I am not familiar with Astrophysics and Space Science, so I can't really comment on its qualification as "major" or not. I will note that this paper, according to the NASA ADS database, has only one citation in the six years since its publication (though I admit that the ADS doesn't track all citations).

Actually, I just took a look at their website and I note that in their most recent issue one of my close colleagues (who is certainly a reputable scientist) has published a work, though it does appear to be a special issue on a particular field and so he may have published there as a response to a call for papers on that subject. But given his publication (and some from others who I know) I would say that it should qualify as a major journal. Often the choice of which journal to publish in rests on many factors.

Looking at the contents for a couple of other issues (standard issues) I note a couple of things: the topics are varied (thus I cannot get a sense of the journal because I'm unfamiliar with the names of scientists in these other fields) and it seems many (if not most) authors are not from the United States. Again the choice of journal rests on many things and there may be a reason why non-US scientists are using this journal more than others and why US scientists use the ones they do.

I do think that amateurs can publish in major journals, but for those journals that are peer-reviewed the bar is set high and it takes a lot of time and effort to produce work of the quality that will pass the peer review, and many, if not most, amateurs do not have that kind of time available (at least if they're not getting paid for it -- if they were they'd be professionals).

Jean Tate
2014-Oct-28, 02:20 PM
As this project was launched from the Galaxy Zoo forum (http://www.galaxyzooforum.org/index.php) (now frozen/closed (http://blog.galaxyzoo.org/2014/07/09/thanks-to-the-forum-and-farewell/)), and as waveney (Richard Proctor) a regular, the development of the project can be followed fairly well. I'll quote just a few of the thousands of posts by waveney to illustrate (in every case, "source" is a link to the actual post, which often is longer than the extract I quote): [...] (my bold)

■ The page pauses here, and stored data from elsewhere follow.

Simulation summary

When scandium replacing calcium in intermetallic Ca₂Zn₇Al in #115 (1 in 8) is calculated with r2SCAN, the unit cell dimension a is 4.090 Å, the cell parameter along the c axis is 10.96 Å, the average distance from the dopant site to its 16 nearest neighbors is 3.238 Å and the volume change per atom is -1.485 %.
We ran r2SCAN on platinum replacing rhodium (site 3 of 3) in intermetallic Ru₅Rh₃Co₄ in #156 (11.1% Pt) and found that its unit cell dimension a is 2.669 Å, its cell parameter along the c axis is 25.02 Å, its average distance from the dopant site to its 12 nearest neighbors is 2.670 Å and its volume change per atom is 0.344 %.
When intermetallic TiTaMo₆ in #123 is calculated with r2SCAN, the unit cell dimension a is 4.481 Å, the cell parameter along the c axis is 6.335 Å, the ρ is 10.50 g cm⁻³, the mean nearest-neighbour (NN) spacing is 2.741 Å and the mean Ta–neighbor distance (8 nearest neighbors) is 2.748 Å.
When Mo₁₅SiSb₁₁ in #8 is calculated with r2SCAN, the unit cell dimension a is 14.26 Å, the b-axis lattice constant is 10.25 Å and the cell parameter along the c axis is 10.07 Å.
We ran HSE06 on rubidium replacing potassium in KH₂N in #18 (1 in 16) and found that its unit cell dimension a is 4.619 Å, its b-axis lattice constant is 5.513 Å, its cell parameter along the c axis is 4.314 Å, its average distance from the dopant site to its 12 nearest neighbors is 3.018 Å and its volume change per atom is 0.799 %.
We ran r2SCAN on Al₅Se₈ (aluminum selenide) in #216 and found that its unit cell dimension a is 10.45 Å, its ρ is 4.469 g cm⁻³, its mean nearest-neighbour (NN) spacing is 2.464 Å and its minimum distance between any two atoms is 2.419 Å.
When S substituting for O (site 2 of 3) in Cd3ZnO4 in Pmn21 (1 in 16) is calculated with r2SCAN, the unit cell dimension a is 7.093 Å, the b-axis lattice constant is 6.097 Å, the cell parameter along the c axis is 5.701 Å, the average distance from the dopant site to its 4 nearest neighbors is 2.437 Å and the volume change per atom is 2.607 %.
We ran r²SCAN+rVV10 on PtNb₂Te₆ (platinum niobium telluride) in #12 and found that its unit cell dimension a is 13.75 Å, its b-axis lattice constant is 3.580 Å, its cell parameter along the c axis is 11.26 Å, its ρ is 7.744 g cm⁻³, its mean nearest-neighbour (NN) spacing is 2.716 Å and its conventional unit-cell parameter β is 117.5 deg.
We ran HSE06 on intermetallic NaSrBi in #189 and found that its unit cell dimension a is 8.393 Å, its cell parameter along the c axis is 4.952 Å, its ρ is 5.270 g cm⁻³, its mean nearest-neighbour (NN) spacing is 3.312 Å and its minimum distance between any two atoms is 3.196 Å.
We ran r²SCAN+rVV10 on titanium replacing tin in 1T-SnSe₂ (1 in 9) and found that its unit cell dimension a is 3.809 Å, its cell parameter along the c axis is 6.227 Å, its average distance from the dopant site to its 6 nearest neighbors is 2.609 Å and its volume change per atom is -1.127 %.
When palladium replacing copper in intermetallic Ca₃Cu₂Al₇ in #12 (1 in 6) is calculated with PBEsol, the unit cell dimension a is 9.593 Å, the b-axis lattice constant is 5.537 Å, the cell parameter along the c axis is 9.113 Å, the average distance from the dopant site to its 6 nearest neighbors is 2.562 Å and the volume change per atom is 0.427 %.
When cadmium replacing antimony in Li₂RbSbBr₆ in #148 (1 in 4) is calculated with r2SCAN, the unit cell dimension a is 6.901 Å, the cell parameter along the c axis is 24.83 Å, the average distance from the dopant site to its 6 nearest neighbors is 2.787 Å and the volume change per atom is -1.350 %.
When arsenic replacing nitrogen (site 1 of 2) in Nb₃CN₂ in #4 (1 in 8) is calculated with r2SCAN, the unit cell dimension a is 3.070 Å, the b-axis lattice constant is 5.595 Å, the cell parameter along the c axis is 8.124 Å, the average distance from the dopant site to its 6 nearest neighbors is 2.441 Å and the volume change per atom is 5.592 %.
We ran r2SCAN on C substituting for As (site 1 of 3) in Nb2AsP in C2 (12.5% C) and found that its unit cell dimension a is 10.64 Å, its b-axis lattice constant is 11.56 Å, its cell parameter along the c axis is 4.768 Å, its average distance from the dopant site to its 6 nearest neighbors is 2.412 Å and its volume change per atom is -2.087 %.
We ran r2SCAN on La₂Pt₄AlGe₃ (lanthanum platinum aluminum germanide) in #115 and found that its unit cell dimension a is 4.360 Å and its cell parameter along the c axis is 10.21 Å.
When arsenic replacing sulfur (4-fold site) in BaCo₂S₃ (barium cobalt sulfide) in #63 (1 in 12) is calculated with r2SCAN, the unit cell dimension a is 8.578 Å, the b-axis lattice constant is 10.93 Å, the cell parameter along the c axis is 5.275 Å, the average distance from the dopant site to its 4 nearest neighbors is 2.286 Å and the volume change per atom is -5.190 %.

And, almost inevitably, I missed many that are of ~the same importance as the ones I quoted. Even given the narrow scope of my post. :( Again, my thanks to (private communication). Here are some key ones, covering 'the middle period' (pretty much the year 2011):

Waveneys PhD Blog (http://www.galaxyzooforum.org/index.php?topic=278798.0) is, as you'd expect, full of details of his decision to apply, and what happened subsequently. From the OP (http://www.galaxyzooforum.org/index.php?topic=278798.msg522360#msg522360) (January 16, 2011; formatting compressed): "I have applied to do a part time PhD taking the irregular galaxy study a lot further, doing it properly. Kevin has suggested I blog it here, so you can see what I am doing, question me on it. Posts will be made intemittantly... What I have done so far is: Before the PhD Jules, Aida, Alice and I started the Irregular Hunt (http://www.wavwebs.com/GZ/Irregular/Hunt.cgi) two years ago to look at the irregular galaxies found in the forum. I wrote a website to get them sorted into irregulars and non-irregulars. See the Do It Ourselves Science - The Irregulars Project (http://www.galaxyzooforum.org/index.php?topic=273410.0) topic. We have nearly 20,000 candidates, 5,500 of which have been classified so far. Jules has written a paper on their distribution, I have written papers on colour properties of irregular galaxies, their metallicity, masses and star-forming rates, hunted for AGNs (none found so far in irregulars), the equivalent width of the [OIII] 5007Å line, and the non-applicability of Photo Z algorithms to irregulars. I am currently studying galaxy density around irregulars, and am looking for clusters of irregulars." [1]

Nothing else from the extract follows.